Old Sacramento still has a couple of survivors that give me hope. Fanny Ann’s Saloon is one. Walk in there and it still feels like it belongs to this city, antiques on the walls, narrow stairs, the kind of place that tells you stories whether you ask for them or not.

It’s been there since the ’70s and somehow hasn’t been sanitized into another generic gastropub. Places like that are getting rarer. Most of the new development wants everything shiny and predictable. The kind of bar where you could have an actual conversation without yelling over a DJ or paying $16 for a drink that comes with a sprig of something you can’t pronounce.

It’s not just nostalgia talking, though I’ll admit there’s plenty of that.

These little spots did more than sell food and drinks. They held neighborhoods together. They gave people a reason to leave their house and see the same faces. When the corner store closes and the weird bar gets turned into luxury apartments with a ground-floor chain that looks exactly like the one two cities over, you lose more than square footage.

You lose the texture. Sacramento’s always been a working-class, government, river-town kind of place with its own quiet personality. We didn’t need to copy anybody. Now it sometimes feels like we’re sanding off the edges so we can fit into some national idea of what a “revitalized” downtown should look like.

I still love walking around this city.
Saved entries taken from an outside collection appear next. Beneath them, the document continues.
Relaxed structures: P63/mmc WSe2(0001) on Imma MgB7(011)

8 cells of WSe2(0001) on 2 of MgB7(011), with [1-100] along [100]; the film is strained by +4.2% and −0.1% in the plane and −0.6% along its normal. The learned potential PET-MAD placed the film on the substrate, for up to three pairs of terminations. DFT then relaxed up to 6 Å on each side of the interface, with the rest of the substrate held and the rest of the film rigid, and the same atoms of each slab alone.

The strained slab of P63/mmc WSe2(0001) alone (64 Se and 32 W atoms), relaxed in r2SCAN+rVV10:
96
Lattice="5.9545 0 0 0 13.1902 0 0 0 38.4" pbc="T T F"
Se 4.394 1.503 7.718
Se 1.417 3.151 7.718
Se 4.394 4.8 7.718
Se 1.418 6.448 7.718
Se 4.395 8.097 7.718
Se 1.417 9.747 7.718
Se 4.395 11.396 7.718
Se 1.417 13.045 7.718
W 0.411 1.503 9.359
W 3.388 3.151 9.36
W 0.411 4.8 9.359
W 3.389 6.449 9.36
W 0.411 8.097 9.359
W 3.389 9.746 9.359
W 0.411 11.395 9.359
W 3.388 13.044 9.36
Se 4.394 1.503 11.002
Se 1.417 3.151 11.002
Se 4.394 4.799 11.001
Se 1.417 6.448 11.001
Se 4.395 8.098 11.001
Se 1.417 9.747 11.001
Se 4.394 11.395 11.001
Se 1.417 13.044 11.001
Se 0.335 1.494 14.303
Se 3.312 3.143 14.303
Se 0.335 4.792 14.303
Se 3.312 6.441 14.303
Se 0.335 8.089 14.303
Se 3.312 9.738 14.303
Se 0.335 11.387 14.303
Se 3.312 13.036 14.303
W 4.318 1.495 15.947
W 1.341 3.144 15.947
W 4.318 4.793 15.947
W 1.341 6.442 15.947
W 4.318 8.09 15.947
W 1.341 9.739 15.947
W 4.318 11.388 15.947
W 1.341 13.037 15.947
Se 0.335 1.495 17.591
Se 3.312 3.144 17.591
Se 0.335 4.793 17.591
Se 3.312 6.442 17.591
Se 0.335 8.091 17.591
Se 3.312 9.739 17.591
Se 0.335 11.388 17.591
Se 3.312 13.037 17.591
Se 4.322 1.498 20.808
Se 1.345 3.147 20.808
Se 4.322 4.796 20.808
Se 1.345 6.444 20.808
Se 4.322 8.093 20.808
Se 1.345 9.742 20.808
Se 4.322 11.391 20.808
Se 1.345 13.04 20.808
W 0.339 1.497 22.451
W 3.316 3.146 22.451
W 0.339 4.795 22.451
W 3.316 6.444 22.451
W 0.339 8.092 22.451
W 3.316 9.741 22.451
W 0.339 11.39 22.451
W 3.316 13.039 22.451
Se 4.322 1.497 24.095
Se 1.344 3.146 24.095
Se 4.322 4.795 24.095
Se 1.344 6.444 24.095
Se 4.322 8.092 24.095
Se 1.344 9.741 24.095
Se 4.322 11.39 24.095
Se 1.344 13.039 24.095
Se 0.301 1.493 27.434
Se 3.278 3.142 27.434
Se 0.301 4.791 27.434
Se 3.278 6.439 27.434
Se 0.301 8.088 27.434
Se 3.278 9.737 27.434
Se 0.301 11.386 27.434
Se 3.278 13.034 27.434
W 4.284 1.494 29.071
W 1.307 3.143 29.071
W 4.284 4.792 29.071
W 1.307 6.441 29.071
W 4.284 8.089 29.071
W 1.307 9.738 29.071
W 4.284 11.387 29.071
W 1.307 13.036 29.071
Se 0.304 1.494 30.711
Se 3.281 3.143 30.711
Se 0.304 4.792 30.711
Se 3.281 6.441 30.711
Se 0.304 8.09 30.711
Se 3.281 9.738 30.711
Se 0.304 11.387 30.711
Se 3.281 13.036 30.711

I still find pockets that feel like home, the river at dusk, the old neighborhoods where the trees make their own shade, the handful of places that have refused to change just because the rent went up.

But every time I see another “Coming Soon” sign for something that could exist in any mid-sized city in America, I feel a little piece of the old Sacramento slip further away. The magic wasn’t in the big buildings or the new arena or the farm-to-fork signs everywhere. It was in the small, imperfect, one-of-a-kind spots that made you feel like you were somewhere specific. Somewhere that knew your name, or at least remembered your usual.

Those places are getting harder to find. And when they’re gone, I worry we won’t just have lost a few businesses.

We’ll have lost part of what made this city ours.